Engineering Phonon Isolation in SOI Superconducting Qubits for Radiation-Resilient Quantum Hardware.

Superconducting qubits are highly susceptible to quasiparticle generation from background ionizing radiation, which produces energetic phonons capable of breaking Cooper pairs and inducing correlated errors. Following the observation of cosmic-ray induced error bursts in large-scale superconducting qubit arrays [1], recent efforts have explored radiation abatement through phonon down conversion, material optimization, and underground operation [2,3]. However, scalable on-chip suppression of phonon-mediated quasiparticles remains an open challenge.

In this work, we present the design and fabrication of Transmon qubits on a silicon-on-insulator (SOI) platform incorporating a suspended membrane that acts as an acoustic low-pass filter. This architecture enables systematic investigation of phonon transport and its role in radiation-induced decoherence. We report successful fabrication and characterization of SOI-based Transmon, demonstrating compatibility of membrane-supported architectures with standard superconducting qubit processes and operation. Future work will focus on comparative surface and underground measurements to quantify radiation-induced decoherence and validate the proposed phonon-isolation approach.
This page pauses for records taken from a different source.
Predictions of a model fitted to DFT for possibly hypothetical materials:

We ran ML-DFT (r2SCAN) on orthorhombic manganese monosilicide (MnSi) (Pnma) and found that its ħω of the lowest plasmon is 20.6 eV.

When hexagonal La<sub>5</sub>CuSn<sub>3</sub> (P6<sub>3</sub>/mcm) is calculated with ML-DFT (r2SCAN), the ħω of the lowest plasmon is 12.2 eV.

When tetragonal Y<sub>2</sub>Ir<sub>5</sub>GaB<sub>2</sub> (P4/mbm) is calculated with ML-DFT (r2SCAN), the ħω of the lowest plasmon is 17.2 eV.

We ran ML-DFT (r2SCAN) on tetragonal Zn<sub>5</sub>Cu<sub>3</sub> (P4/mmm) and found that its ħω of the lowest plasmon is 12.6 eV.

Approximate values from a learned model for possibly hypothetical materials.

Calculations on a-Si–Mg–Ti–O–N (30.7 at.% Si, 5.9 at.% Mg, 2.8 at.% Ti, 36.4 at.% O and 24.3 at.% N) with ML-DFT (r2SCAN) (remark: a learned potential made the glass) yield a formation energy of -2.12 eV/atom.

Output of a DFT surrogate for materials that may not exist (not first-principles results):

Crystal  Symmetry  Method  Mean electron mass [m_e]
W$_2$CuSmO$_8$  P-1, no. 2  ML-DFT (r2SCAN)  2.29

Estimates, from a fitted model

For each compound: ML-estimated formation enthalpy [eV/atom]; ML-estimated volume per atom [Å³]; ML-estimated thermal conductivity [W/(m K)]; ML-estimated Young's modulus E [GPa]
Eu$_8$Sn$_3$: -0.64 35.5 1.03 42.9
BaSb [Fm-3m]: -1.13 41.2 1.45 43.9
AsRhS: -0.73 16.09 14.2 231
Bi$_2$NiO$_4$: -1.27 14.70 2.00 79
K$_2$Ca$_2$ZnH$_8$: -0.43 14.66 2.73 49.6
Sr2TeS3: -1.57 26.8 1.34 58
GdB: -0.47 17.72 16.2 129
Eu$_2$O$_{17}$: -0.77 14.92 1.75 32.5
ErIrF$_6$: -2.85 14.34 1.60 43.5
Na3MoN3: -0.47 15.25 4.07 68
BrCl5 [Cmc21]: -0.13 28.7 0.97 10.4
Rb$_2$PdF$_4$: -2.42 20.0 1.44 32.8
NaSm$_6$NO$_{11}$: -3.21 14.27 1.50 140
Au$_2$In: -0.16 18.60 42.4 70
MoH$_3$C$_3$N$_4$: 0.13 12.62 4.13 22.5
RbNbO$_2$F$_2$: -3.05 16.20 1.33 76
CeGeO4: -2.84 12.67 8.0 175
ScP$_2$: -1.05 16.97 10.8 163
LiSb$_3$: -0.21 27.7 11.2 37.2
PRh3: -0.55 13.32 15.7 211
Na6AlP3: -0.61 23.0 1.73 40.6
Tm$_3$Ga$_5$O$_{12}$: -2.95 11.40 7.0 233
Na$_2$BeBr$_4$ [#148]: -1.63 27.7 0.85 18.2
RbCeF$_5$: -3.72 17.39 1.77 35.6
{"compound": "SnCo2Ag4", "space_group": "C2/m", "method": "ML-r2SCAN+rVV10", "maximum local magnetic moment [μ_B]": 1.9}
{"compound": "Sr2MgBiAs", "space_group": "P212121", "method": "ML-r2SCAN+rVV10 shifted to the HSE06 gap", "c-axis refractive index at 589 nm": 3.8}
{"compound": "Y8Zr2Nb3Pd3", "space_group": "P-3m1", "method": "ML-DFT-r2SCAN", "interband ε2 averaged over 800–2500 nm": 47}
{"compound": "MgBr2", "space_group": "P-3m1", "method": "ML-r2SCAN+rVV10 shifted to the HSE06 gap", "α_direct at λ = 589 nm [per μm]": 0}
{"compound": "InNiSb3MoO10", "space_group": "Cm", "method": "ML-r2SCAN+U", "gap to the next-higher conduction band in the same spin channel [eV]": 0.2}
{"compound": "TaNb14Ru", "space_group": "P4/mmm", "method": "ML-DFT-r2SCAN", "interband imaginary permittivity ε″ at 5 eV": 20}
{"compound": "MgCuAs", "space_group": "P63/mmc", "method": "ML-DFT-r2SCAN", "stiffness coefficient c33 [GPa]": 121}
{"compound": "Ir4Pd9Pt11Rh", "space_group": "R3m", "method": "ML-DFT-r2SCAN", "cohesive energy Ec including the spin-orbit interaction [eV/atom]": 5.0}
{"compound": "CaTi2B2Te2", "space_group": "P63/mmc", "method": "ML-optB86b-vdW", "density ρ [g/cm³]": 5.4}
{"compound": "Ca10LaCdHgSe", "space_group": "P-3m1", "method": "ML-DFT-r2SCAN", "stiffness coefficient c11 [GPa]": 42}
{"compound": "Ga3VO7", "space_group": "Cmcm", "method": "ML-DFT-r2SCAN", "predicted volumetric deformation potential of the energy gap [eV]": -0.5}
{"compound": "Ga2TeSe4", "space_group": "I4/m", "system": "at 300 K", "method": "ML-DFT-r2SCAN", "lattice thermal conductivity at a grain size of 100 nm [W m-1 K-1]": 2.8}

Approximate values from a learned model for possibly hypothetical materials (not first-principles results)

ML-r²SCAN with HSE06 band edges run on HfPd3 on diamond(111) (remark: this method failed a lab check) finished: n-type barrier height = 4.23 eV
ML-r²SCAN with HSE06 band edges run on SrF2 (P-31m), Va_{F} center (remark: further charges may be stable) finished: E(+1/0) - E_VBM = 7.43 eV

Approximate values from a learned model for materials that may not exist (not calculations)

With ML-r2SCAN+rVV10, we obtain for a Pd(111)/RuO2(110) stack (remark: this method failed a lab check) a min(W_sep, 2γ_metal) of 1.91 J/m^2.
With ML-r2SCAN+rVV10, we obtain for TiAl(101) on SrO-ended SrTiO3(001) (cubic perovskite structure) (remark: this method failed a lab check) a min(W_sep, 2γ_metal) of 1.15 J/m^2.
Calculations on a K(110)/LaScO3(001) stack with ML-r2SCAN+rVV10 (remark: this method failed a lab check) yield a min(W_sep, 2γ_metal) of 0.253 J/m^2.
Calculations on Ga(010) on CdF2(110) (fluorite structure) with ML-r2SCAN+rVV10 (remark: this method failed a lab check) yield a min(W_sep, 2γ_metal) of 1.01 J/m^2.
Calculations on an Al3Sc(111)/O-terminated PdCoO2(0001) stack with ML-r2SCAN+rVV10 (remark: this method failed a lab check) yield a min(W_sep, 2γ_metal) of 3.07 J/m^2.
With ML-r2SCAN+rVV10, we obtain for a Be(0001)/B-terminated MoB2(0001) stack (remark: this method failed a lab check) a min(W_sep, 2γ_metal) of 2.96 J/m^2.
With ML-r2SCAN+rVV10, we obtain for Ir(111) on BiOCl(001) (matlockite structure) (remark: this method failed a lab check) a min(W_sep, 2γ_metal) of 0.469 J/m^2.
Calculations on a Pt3Sn(111)/LiTaO3(11−20) stack with ML-r2SCAN+rVV10 (remark: this method failed a lab check) yield a min(W_sep, 2γ_metal) of 1.07 J/m^2.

Learned estimates of DFT results for real and hypothetical materials (not calculations).

According to ML-HSE06, the point defect Tm(In) in InAl2Sb3 (Pnna, orthorhombic) (remark: further charges may be stable; 4f levels left out) has a (0/1+) defect level above the top of the valence band of 0.01 eV.

At the ML-r2SCAN with HSE06 band edges level, N on O's site in GaAlO3 (C2/m) (remark: further charges may be stable) shows a (0/1+) defect level above the top of the valence band of 1.40 eV.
Estimates, from a fitted model

For each compound: ML-estimated energy gap [eV]; ML-estimated modulus of compression [gigapascals]; ML-estimated heat of formation [eV per atom]; ML-estimated atomic volume Ω [Å³ per atom]
K₂Nb₄Mo₄O₁₉ | 1.81 89 -2.47 13.64
PNI₂ | 2.87 11.9 -0.13 31.9
Sn0.1Ti0.9BrO | 1.55 31.2 -2.36 20.0
Lu₀.₆₇Er₀.₃₃PO₄ | 8.29 160 -3.37 11.76
Ge₂S₃ | 2.44 19.6 -0.42 23.3
Y7BiS8O4 | 2.01 88 -2.62 19.41
NaBr₀.₉Cl₀.₁ | 6.87 21.2 -1.88 26.4
Eu₂Pt₂O₇ | 1.64 197 -2.00 12.34
BaLa0.7Bi0.3ClO2 | 3.75 56 -3.00 21.7
Ti0.98Fe0.02S2 | 0.75 45.8 -1.43 19.10
La₁₂VO₂₀ | 3.61 116 -3.66 16.80
In₀.₇₉Ga₀.₂₁As (F-43m) | 0.53 61 -0.30 26.7
Ca0.95Ba0.05AgP | 0.90 72 -0.82 20.5
Te₀.₉Pt₀.₁I | 0.89 16.9 -0.18 37.9
Ba₂CuTe₀.₈₄W₀.₁₆O₆ | 2.61 105 -2.20 13.70
Rb3Bi2Cl9 | 3.02 15.3 -1.58 32.0
Pr₃Mn₂Cl₃O₇ | 1.90 83 -2.87 15.21
TeBi(SeO₄)₂ | 3.47 41.2 -1.03 14.83
PrZn2SbO6 | 3.55 150 -2.31 12.36
BeCu₂Se₄Si | 2.74 83 -0.53 19.72
Cs₁.₉₉Na₀.₀₁S₃ | 2.40 14.9 -1.03 34.6
ScFeO₂ | 2.37 148 -2.70 11.78
Y₀.₁Er₀.₉Ni₀.₉₆Sb (F-43m) | 0.17 98 -0.96 20.7
GaN0.8Sb0.2 | 1.09 139 -0.42 14.25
Estimates, from a fitted model

Columns: ML-estimated band gap [eV]; ML-estimated bulk modulus [GPa]; ML-estimated coefficient of thermal conductivity [W/(m K)]
EuFeGe2O7 | 2.78 121 3.96
ordered Bi$_2$Se$_{1.75}$S$_{1.25}$ | 0.44 42.7 0.97
monoclinic Nd$_{0.06}$Sb$_{1.94}$O$_5$ (C2/c) | 3.52 140 8.4
KEuBr$_3$ | 3.02 18.8 0.84
Sc$_{0.8}$In$_{1.2}$O$_3$ | 4.01 180 8.3
Pr$_{0.72}$Sc$_{1.28}$Se$_3$ | 1.18 70 1.28
Dy$_{0.1}$Y$_{0.9}$VO$_4$ | 3.72 132 8.3
K0.97Rb0.03AgC2O2N2 | 3.96 17.5 1.19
ML-r2SCAN gives a (101̄7)-oriented surface of PdCu₂Ba in R3̄m a tensile surface stress τ averaged over in-plane directions of 0.52 N/m.
ML-r2SCAN gives NaAgSb₂Se₄ in P1 a crystal binding energy relative to isolated atoms of 2.82 eV atom⁻¹.
ML-HSE06 gives Sc₃InO₆ in R3 a predicted minimum direct band gap of 5.73 eV.
ML-r2SCAN predicts that V_Si (q = 0) in AlMnSi₂ in P2₁/m (Si-rich) has a net magnetic moment change Δμ of 0.42 Bohr magnetons.
ML-HSE06 + spin-orbit coupling gives aluminum arsenide/Zn₀.₄₃₇₅Cd₀.₅₆₂₅S (substrate: GaAs(001)) a predicted band gap of AlAs of 2.00 eV.
ML-HSE06 gives Mo_Hf in Mo₂Ti₃HfLa₂O₁₇ in C2/m (remark: further charges may be stable) an Ec − ε(0/-) of 0.84 eV.
ML-r2SCAN predicts that Ag6Bi in C222 has a reflectance at a wavelength of 650 nm of 73.0 %.
ML-r2SCAN+rVV10 with HSE06 band edges gives a film of fcc palladium(111) on cubic beryllium selenide (110) (remark: this method failed a lab check) a hole Schottky barrier of 1.58 eV.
Within ML-DFT (r2SCAN), the (0001) face of AlTaMg2B8 (space group No. 191) is found to have an E_vac − EF of 3.96 eV.

Within ML-DFT (r2SCAN), the (112) face of AgMn2Sc6 (space group No. 71) is found to have an E_vac − EF of 3.36 eV.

{"formula": "MgGeIrO6", "sg": "P-31c", "xc": "ML-HSE06", "static permittivity": 17}
{"formula": "a-Si0.7Y0.25Al0.05O1.15N0.47", "xc": "an ML model of a learned potential", "density [g/cm³]": 3.3}
{"formula": "Ru", "sg": "P63/mmc", "case": "barium dissolved at low concentration", "xc": "ML-r2SCAN", "heat of solution from its element [eV]": 6.1}
{"formula": "Ru2Si/β-Ga2O3 (010) metal-semiconductor junction", "xc": "ML-r2SCAN with HSE06 band edges", "remark": "this method failed a lab check", "electron barrier [eV]": 0.6}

Compound & Symmetry & Functional & Ideal solar cell efficiency η (thickness L = 0.5 μm, direct absorption) [%] \\
\hline
TaNbB12O25 & P63/mmc & ML-r2SCAN shifted to the HSE06 gap & 3 \\
Cu2NF & I41/amd & ML-r2SCAN shifted to the HSE06 gap & 12 \\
# Learned estimates of DFT results for possibly hypothetical materials

ML-r2SCAN, against HSE06's band edges run on cubic GaAl3P4 (gallium aluminum phosphide) [P-43m, cubic], substitutional Os impurity at the Ga site finished: defect's deepest level, from the nearer band edge = 0.9 eV
ML-DFT-HSE06 run on trigonal F6SiTl2 [P-3m1, trigonal] finished: birefringence = 0.02
ML-DFT-r2SCAN run on hexagonal AsCdLaN2Zn2 [P63/mmc, hexagonal], neutral N vacancy defect finished: change of the net moment by a vacancy = 0.00 μB
ML-DFT-r2SCAN run on orthorhombic Ba-Au-Bi compound Ba8AuBi5 [Cmmm, orthorhombic] finished: r2SCAN gap without the coupling = 0.7 eV
ML-DFT-r2SCAN run on monoclinic Ca-Pt-Zn compound CaPtZn [C2/c, monoclinic] finished: interband ε2 (2 eV) = 15
ML-DFT-r2SCAN run on orthorhombic Se2Ta2Te [Cmc21, orthorhombic] finished: estimated band gap with spin-orbit coupling = 0.0 eV
ML-DFT-r2SCAN run on orthorhombic La-Ni-Ir compound La3Ni3Ir [Cmcm, orthorhombic] finished: interband ε2 (1.25 eV) = 33
ML-r2SCAN+rVV10 run on monoclinic As2H2Li2O6RbTl [C2, monoclinic] finished: Debye temperature of the mean phonon frequency = 949 K
ML-r2SCAN shifted to the HSE06 gap run on orthorhombic Ca2InTiS5 (calcium indium titanium sulfide) [Cmc21, orthorhombic] finished: efficiency of an ideal solar cell 0.5 μm thick by direct absorption = 13 %
ML-DFT-r2SCAN run on Rh4IrGa5 [P4/mmm] finished: interband ε2 (3 eV) = 13
ML-DFT-r2SCAN run on InMgAuCr [F-43m] finished: daylight through a 10 nm film = 26 %
ML-r2SCAN+rVV10 run on orthorhombic TlAgNpTe3 (thallium silver neptunium telluride) [Cmcm, orthorhombic] finished: hole density of states mass = 1.5 m_e
ML-DFT-HSE06 run on monoclinic ScInPt2F14 (scandium indium platinum fluoride) [P21/c, monoclinic] finished: reflectance below the gap = 0.056
ML-DFT-r2SCAN run on Ba2CuSn [Amm2] finished: states at Fermi level = 0.6 per eV per atom
ML-r2SCAN+rVV10 run on In6GaBi2 [Amm2] finished: reflectance (450 nm) = 79 %
ML-r2SCAN+rVV10 run on trigonal Rb-Cs-Sn-Bi compound RbCsSn2Bi2 [P3m1, trigonal] finished: hole mass (in the ab plane) = 0.4 m_e
ML-DFT-r2SCAN run on monoclinic CaCuO12Sb4 [C2/c, monoclinic] finished: vibrational free energy (50 K) = 71 meV/atom
ML-r2SCAN+U run on monoclinic LiMo2P2Se11 [P21/m, monoclinic] finished: volume = 25 Å³ per atom
ML-DFT-r2SCAN run on RhCu3Sc4 [P4/mmm] finished: elastic constant (C11) = 163 GPa
ML-DFT-HSE06 run on tetragonal Cu2Ge8HgSn2Zn2 [P-4, tetragonal] finished: density = 6.4 g/cm³
ML-r2SCAN+rVV10 shifted to the HSE06 gap run on monoclinic C7H5Br2NS [P21/c, monoclinic] finished: efficiency of an ideal solar cell 0.5 μm thick by direct absorption = 0 %
ML-DFT-r2SCAN run on tetragonal LaOSbZn [P4/nmm, tetragonal], at T = 300 K finished: lattice thermal diffusivity = 2.0 mm²/s
ML-DFT-r2SCAN run on orthorhombic Mg-Sn-Ga compound Mg3Sn2Ga3 [Cmcm, orthorhombic] finished: reflectance (dip in reflectance) = 71 %
ML-DFT-r2SCAN run on Ga8Fe12Co3Rh9 [Cmcm] finished: states at Fermi level = 0.40 per eV per atom
ML-DFT-HSE06 run on hexagonal B5PS [P63mc, hexagonal], (10-11) facet, from the bulk band edges finished: electron affinity = 3.5 eV
ML-DFT-r2SCAN run on monoclinic Sc5InS5 (scandium indium sulfide) [C2/m, monoclinic] finished: unscreened plasma energy of free electrons = 1.9 eV
ML-DFT-r2SCAN run on hexagonal La-Pd-In compound La3Pd2In3 [P-62m, hexagonal] finished: interband ε2 (1.5 eV) = 24
ML-r2SCAN+U shifted to the HSE06 gap run on MnV2O7 [P21/c] finished: birefringence at long wavelengths = 0.07
ML-r2SCAN+rVV10 run on monoclinic B7H6N4Zn [C2/c, monoclinic] finished: gap slope with pressure = -148 meV/GPa
ML-r2SCAN+rVV10 with HSE06 band edges run on Fm-3m LiCl(100) on Ia-3 Lu2O3(110) finished: conduction offset (film less substrate) = 1.4 eV
ML-r2SCAN with HSE06 band edges run on CaGe deposited on ZnTe (110) (remark: this method failed a lab check) finished: hole barrier = 1.3 eV
ML-r2SCAN+rVV10 run on Rh (001) on Sn-terminated CaSnO3 (010) (orthorhombic perovskite structure) (remark: this method failed a lab check) finished: work of adhesion (at most twice the metal's surface energy) = 2.3 J/m²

# Approximate values from a learned model (not simulated directly)

ML-PBEsol gives a (1 1 0)-oriented surface of TaSe [I4$_{1}$md, no. 109] a surface energy of 0.76 J/m².
ML-r2SCAN+rVV10 predicts that a (1 1 0)-oriented surface of uranium diantimonide [P4/nmm, no. 129] has a surface energy of 1.04 J/m².
ML-r2SCAN predicts that a (2 1 0)-oriented surface of GaIn$_{3}$P$_{4}$ [P$\bar{4}$3m, no. 215] has a surface energy of 0.97 J/m².
ML-r2SCAN+rVV10 predicts that a (0 1 0)-oriented surface of Fr$_{3}$AsO [Cm, no. 8] has a surface energy of 0.25 J/m².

Machine-learning estimates for possibly hypothetical materials (not first-principles results).

ML-r²SCAN+rVV10 with HSE06 band edges run on Im-3m Li(110) on Fd-3m La2Hf2O7(110) (remark: this method failed a lab check) finished: electron injection barrier = 1.27 eV
ML-r²SCAN+rVV10 with HSE06 band edges run on iridium oxide (110) (P42/mnm) deposited on cadmium diphosphide (100) (Pna21) (remark: this method failed a lab check) finished: electron injection barrier = 1.26 eV
ML-r²SCAN+rVV10 with HSE06 band edges run on Ru7B3 (10-10) (P63mc) deposited on lanthanum oxide (110) (Ia-3) (remark: this method failed a lab check) finished: electron injection barrier = 1.80 eV
ML-r²SCAN+rVV10 with HSE06 band edges run on PdCoO2 (0001) (R-3m) deposited on cesium bromide (110) (Pm-3m) (remark: this method failed a lab check) finished: electron injection barrier = 1.72 eV
ML-r²SCAN+rVV10 with HSE06 band edges run on nickel (100) (Fm-3m) deposited on Mg2NF (001) (I41/amd) (remark: this method failed a lab check) finished: electron injection barrier = 1.57 eV
ML-r²SCAN+rVV10 with HSE06 band edges run on P4/mmm FeNi(101) on P-1 HfZrO4(001) [baddeleyite (001)] (remark: this method failed a lab check) finished: electron injection barrier = 1.44 eV
ML-r²SCAN+rVV10 with HSE06 band edges run on P63/mmc Ti3Al(0001) on Pnna GeAsSe(001) (remark: this method failed a lab check) finished: electron injection barrier = 1.28 eV
ML-r²SCAN+rVV10 with HSE06 band edges run on nickel germanide (001) (Pnma) deposited on hafnium oxide (100) (P42/nmc) (remark: this method failed a lab check) finished: electron injection barrier = 2.30 eV
ML-r²SCAN+rVV10 with HSE06 band edges run on Fm-3m ScSb(100) on Fd-3m Si(100) (remark: this method failed a lab check) finished: electron injection barrier = 0.47 eV
ML-r²SCAN+rVV10 with HSE06 band edges run on ruthenium (10-10) (P63/mmc) deposited on barium triselenide (100) (P-421m) (remark: this method failed a lab check) finished: electron injection barrier = 1.31 eV
ML-r²SCAN+rVV10 with HSE06 band edges run on Pnma NiGe(001) on Fm-3m NaI(100) (remark: this method failed a lab check) finished: electron injection barrier = 2.10 eV
ML-r²SCAN+rVV10 with HSE06 band edges run on Im-3m Ta(100) on P213 RuGe(100) (remark: this method failed a lab check) finished: electron injection barrier = 0.36 eV
ML-r²SCAN+rVV10 with HSE06 band edges run on holmium (10-10) (P63/mmc) deposited on SrZn2P2 (10-11) (P-3m1) (remark: this method failed a lab check; 4f levels left out) finished: electron injection barrier = 0.42 eV
ML-r²SCAN+rVV10 with HSE06 band edges run on silver (100) (Fm-3m) deposited on aluminum phosphide (110) (F-43m) (remark: this method failed a lab check) finished: electron injection barrier = 0.85 eV
ML-r²SCAN+rVV10 with HSE06 band edges run on LaPd3 (111) (Pm-3m) deposited on barium aluminate (0001) (P6322) (remark: this method failed a lab check) finished: electron injection barrier = 1.42 eV
ML-r²SCAN+rVV10 with HSE06 band edges run on niobium nitride (100) (Fm-3m) deposited on zinc metastannate (11-20) (R3c) (remark: this method failed a lab check) finished: electron injection barrier = -0.23 eV
ML-r²SCAN+rVV10 with HSE06 band edges run on SrPd5 (0001) (P6/mmm) deposited on silver aluminate (10-10) (P63/mmc) (remark: this method failed a lab check) finished: electron injection barrier = 0.88 eV
ML-r²SCAN+rVV10 with HSE06 band edges run on copper germanide (100) (Pmmn) deposited on barium titanate (100) (Amm2) (remark: this method failed a lab check) finished: electron injection barrier = 0.32 eV
ML-r²SCAN+rVV10 with HSE06 band edges run on titanium disilicide (010) (Cmcm) deposited on cobalt(II) oxide (100) (Fm-3m) (remark: this method failed a lab check) finished: electron injection barrier = 1.89 eV
ML-r²SCAN+rVV10 with HSE06 band edges run on HoRh (110) (Pm-3m) deposited on rhodium(III) oxide (100) (Pbcn) (remark: this method failed a lab check; 4f levels left out) finished: electron injection barrier = 0.91 eV
ML-r²SCAN+rVV10 with HSE06 band edges run on niobium arsenide (001) (I41md) deposited on cadmium sulfide (10-10) (P63mc) (remark: this method failed a lab check) finished: electron injection barrier = 0.22 eV
ML-r²SCAN+rVV10 with HSE06 band edges run on TiW (110) (Fd-3m) [bcc (110)] deposited on magnesium bismuthate (110) (P42/mnm) (remark: this method failed a lab check) finished: electron injection barrier = -0.98 eV
ML-r²SCAN+rVV10 with HSE06 band edges run on Nb3Si2 (110) (P4/mbm) deposited on zinc hexafluorostannate (01-12) (R-3) (remark: this method failed a lab check) finished: electron injection barrier = 0.40 eV
ML-r²SCAN+rVV10 with HSE06 band edges run on LaRh2 (110) (Fd-3m) deposited on tantalum(V) nitride (110) (Cmcm) (remark: this method failed a lab check) finished: electron injection barrier = 0.36 eV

[1]: McEwen, M., Faoro, L., Arya, K. et al. Resolving catastrophic error bursts from cosmic rays in large arrays of superconducting qubits. Nat. Phys. 18, 107–111 (2022).

[2]: Loer, B., et al. Abatement of ionizing radiation for superconducting quantum devices. Nat. Commun. 15, (2024).

[3]:Bargerbos, A., et al. Mitigation of quasiparticle loss in superconducting qubits by phonon scattering. Phys. Rev. Lett. 131, (2023).